Wednesday, 19 August 2015

Peach Meringue Pie

This recipe provides a great opportunity to hone a variety of skills and techniques, including making both short pastry and soft meringues. I've decided to stray from the path well trodden and used softened peaches instead of the traditional lemon filling, not only to mix things up a bit, but to bring a touch of dynamism in terms of texture. Of course if you want to try out another fruity filling then you are more than welcome, for as I always say, it is your kitchen and you are in charge!

Prep time: Err there's quite a few processes going on here, so let's say around 45 Mins!
Baking time: All in, around 35-45 Mins
For the Pastry
150g Plain Flour
150g Cold Unsalted Butter (Cut into small cubes)
2tbsp Caster Sugar

For the Fruit
4 Ripe Peaches (Peeled and Stoned)
1tbsp Caster Sugar
The zest of 2 Unwaxed Lemons (Or 1 big one!)

For the Meringue
4 Large Egg Whites
200g Caster Sugar
2tsp Cornflour

Let's start with the pastry. Rub the flour into the butter and sugar until a loose dough begins to form, then tip out onto a clean, dry surface. If the mixture is dry you can add a few drips of water, but do so with great restraint and even greater care! On the surface bring the dough together with your hands until smooth, then wrap in clingfilm and leave in the fridge for 20 minutes.

Preheat the oven to 180C/350F/Gas 4 and line the base of a 20cm, deep pie tin with baking paper (this is optional, but I find it makes things a little easier when it's time to remove the pie from the tin). Take the dough from the fridge and roll out to a large flat disk. Carefully lay the disk into your tin, pressing it into the edges and leaving a short overhang of around 1cm. Trim off any excess pastry and use it to fill any cracks, then line with baking paper and fill with baking beans. Blind bake in the centre of the oven for around 20 minutes, then remove the beans and paper and return to the oven for 5-7 minutes, until the pastry is a light golden brown. You'll want the pastry base to be almost entirely baked before proceeding.

Whilst the pastry is cooking you can prepare the peaches. Cut each peach into 8 and place in a large, flat based saucepan. Add the caster sugar and zest, give it a gentle toss together, then arrange the fruit evenly over the base of the saucepan. You might find this easier to do in batches! Place on a low/medium heat, cover, then leave for around 6-7 minutes. Flip each slice over, then cover again for another 5-6 minutes until just yielding to the touch. If you want the fruit softer just leave them a little longer in the pan. When you're happy with the fruit remove from the heat and leave to one side until your pastry is done.
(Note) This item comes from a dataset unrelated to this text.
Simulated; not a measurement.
{"formula": "K3Y2SbTe6", "space_group": "C2/m", "property": "electric field gradients and quadrupole couplings", "method": {"name": "r²SCAN+rVV10", "program": "dft", "known_error": "In our tests on 74 crystals, 83 quadrupole couplings of various elements lay typically 10% from the measured ones, and within 25% four times in five, though small ones can be far off."}, "notes": ["The gradients are for atoms at rest. Vzz is the tensor's principal value of largest size. A coupling is the size of eQVzz/h, for the isotope's tabulated quadrupole moment Q (Stone, IAEA, INDC(NDS)-0833, 2021). A site's number counts its element's sites in the structure's order.", "Spin–orbit coupling is left out, which can move the gradients at and beside Sb and Te. In our tests it moved some heavy elements' by next to nothing, and Bi's in Bi₂Se₃ by over half.", "The remaining notes are on the crystal's structure and ground state.", "The gap in r²SCAN+rVV10 is typically 20 to 30% too narrow, by our tests.", "With spin–orbit coupling a gap in r²SCAN+rVV10 is usually too narrow, so it needn't be nearer the real one than the gap without."], "structure": {"cell": {"a": 7.752, "b": 13.426, "c": 8.488, "beta": 107.72}, "sites": [["K", "2a", 0, 0, 0], ["K", "4g", 0, 0.3336, 0], ["Y", "4h", 0, 0.1667, 0.5], ["Sb", "2d", 0, 0.5, 0.5], ["Te", "4i", 0.2383, 0, 0.7099], ["Te", "8j", 0.2359, 0.3341, 0.7101]], "relaxed_in": "r²SCAN+rVV10", "starting_structure": "a calculated one from the Alexandria database"}, "values": {"sites": {"K1": {"Vzz_1e21_V_per_m2": -0.97, "asymmetry": 0.34, "isotope": "39K", "quadrupole_coupling_size_MHz": 1.42, "highest_NQR_line_MHz": 0.724}, "K2": {"Vzz_1e21_V_per_m2": -0.92, "asymmetry": 0.12, "isotope": "39K", "quadrupole_coupling_size_MHz": 1.34, "highest_NQR_line_MHz": 0.674}, "Y": {"Vzz_1e21_V_per_m2": 0.8, "asymmetry": 0.02}, "Sb": {"Vzz_1e21_V_per_m2": -3.1, "asymmetry": 0.01, "Vzz_axis": "at 56° to its shortest bond (to Te)", "isotope": "121Sb", "quadrupole_coupling_size_MHz": 40.7, "highest_NQR_line_MHz": 12.2}, "Te1": {"Vzz_1e21_V_per_m2": 22.3, "asymmetry": 0.07}, "Te2": {"Vzz_1e21_V_per_m2": 22.3, "asymmetry": 0.06}}}, "ground_state": {"method": "r²SCAN+rVV10", "program": "dft", "energy_above_hull_meV_per_atom": 1, "magnetic_order": "none"}, "notes_on_the_results": {"notes": ["By Löwdin's projections, Sb's p orbital along the axis of Vzz holds 0.88 electrons, and the two across it 0.84 each on average. These counts move charge from anions to cations, so they compare only between sites with like neighbours, and to about 0.03 electron. In our tests an imbalance of under 0.2 electron followed the gradient poorly."]}, "run_times": {"this_property": ["r²SCAN+rVV10 single point with electric field gradients (12 atoms, 100 k-points): 17 s on 16 vCPUs (Intel Xeon).", "r²SCAN+rVV10 single point (12 atoms, 100 k-points): 23 s on 16 vCPUs (Intel Xeon).", "Together these used 11 vCPU-minutes."]}}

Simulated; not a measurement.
{"formula": "Pd3Zn", "space_group": "I4/mmm", "property": "plasma frequency and Fermi velocity", "method": {"name": "r²SCAN", "program": "The DFT code and BoltzTraP2 26.3.1", "known_error": "In our tests on 28 metals, its plasma frequencies missed the measured ones by 13% in the median and were mostly too high, most of all in the magnets Fe and FeSn, at 1.7 and 2.6 times the measured."}, "notes": ["BoltzTraP2 interpolated the bands from 5517 irreducible k-points. The sums over the Fermi surface are at 300 K, without spin–orbit coupling. The plasma frequency is Drude's, unscreened. All electrons are taken to have one mean free path λ, which isn't calculated. Correlations that make electrons heavier are left out."], "structure": {"cell": {"a": 3.9, "c": 7.643}, "sites": [["Pd", "2a", 0, 0, 0], ["Pd", "4d", 0, 0.5, 0.25], ["Zn", "2b", 0, 0, 0.5]], "relaxed_in": "r²SCAN", "starting_structure": "a calculated one from the Materials Project"}, "values": {"plasma_frequency_eV": 4.23, "rms_fermi_velocity_1e5_m_per_s": 4.27, "resistivity_times_mean_free_path_1e-16_ohm_m2": 13.8, "lowest_plasma_frequency_eV": 3.78, "highest_plasma_frequency_eV": 4.44, "resistivity_times_mean_free_path_along_best_axis_1e-16_ohm_m2": 11.9, "resistivity_times_mean_free_path_along_worst_axis_1e-16_ohm_m2": 20.1}, "ground_state": {"method": "r²SCAN", "program": "dft", "energy_above_hull_meV_per_atom": 24, "magnetic_order": "none"}, "notes_on_the_results": {"notes": ["The plasma frequency is 4.44 eV in the ab plane and 3.78 along c, with a root mean square of 4.23. On their own k-mesh, these sums have 0.55 states per eV and atom at the Fermi level.", "The resistivity times λ is 11.9 × 10⁻¹⁶ Ω m² in the ab plane and 20.1 along c, with a harmonic mean of 13.8."]}, "run_times": {"this_property": ["r²SCAN single point with band energies, 7 runs (4 atoms, 800 k-points): from 7 s (bands at 114 k-points) to 17 s (bands at 320 k-points) on 4 vCPUs (AMD EPYC), summing to 83 s.", "r²SCAN single point with band energies, 4 runs (4 atoms, 800 k-points): from 10 s to 12 s (both of those: bands at 1,839 k-points) on 16 vCPUs (AMD EPYC), summing to 46 s.", "BoltzTraP2, band interpolation and Boltzmann transport, 4 runs (4 atoms, 5 bands): from 10 s (114 irreducible k-points) to 35 s (2,041 irreducible k-points) on 4 vCPUs (AMD EPYC), summing to 70 s.", "BoltzTraP2, band interpolation and Boltzmann transport (4 atoms, 5 bands, 5,517 irreducible k-points): 2.8 min on 32 vCPUs (AMD EPYC).", "Together these used 1.9 vCPU-hours."]}}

For the meringue add the egg whites to a bowl and whisk (You'll definitely want to use an electric whisker for this!) until peaks just start to hold their shape. Add the caster sugar, gradually and still whisking until stiff and glossy, then whisk in the cornflour to combine.

When your pastry base is cooked, remove from the oven, turning the heat up to 200C/400F/Gas 6. Trim the excess pastry to the edge of the pie tin, then arrange the cooked fruit over the base. Top generously with the meringue and return to the oven for 15-20 minutes, until starting to brown on top.

When you are happy the pie is done remove from the oven and leave to cool in the pie tin. Once cool carefully remove and serve. Booooooooooom all finished!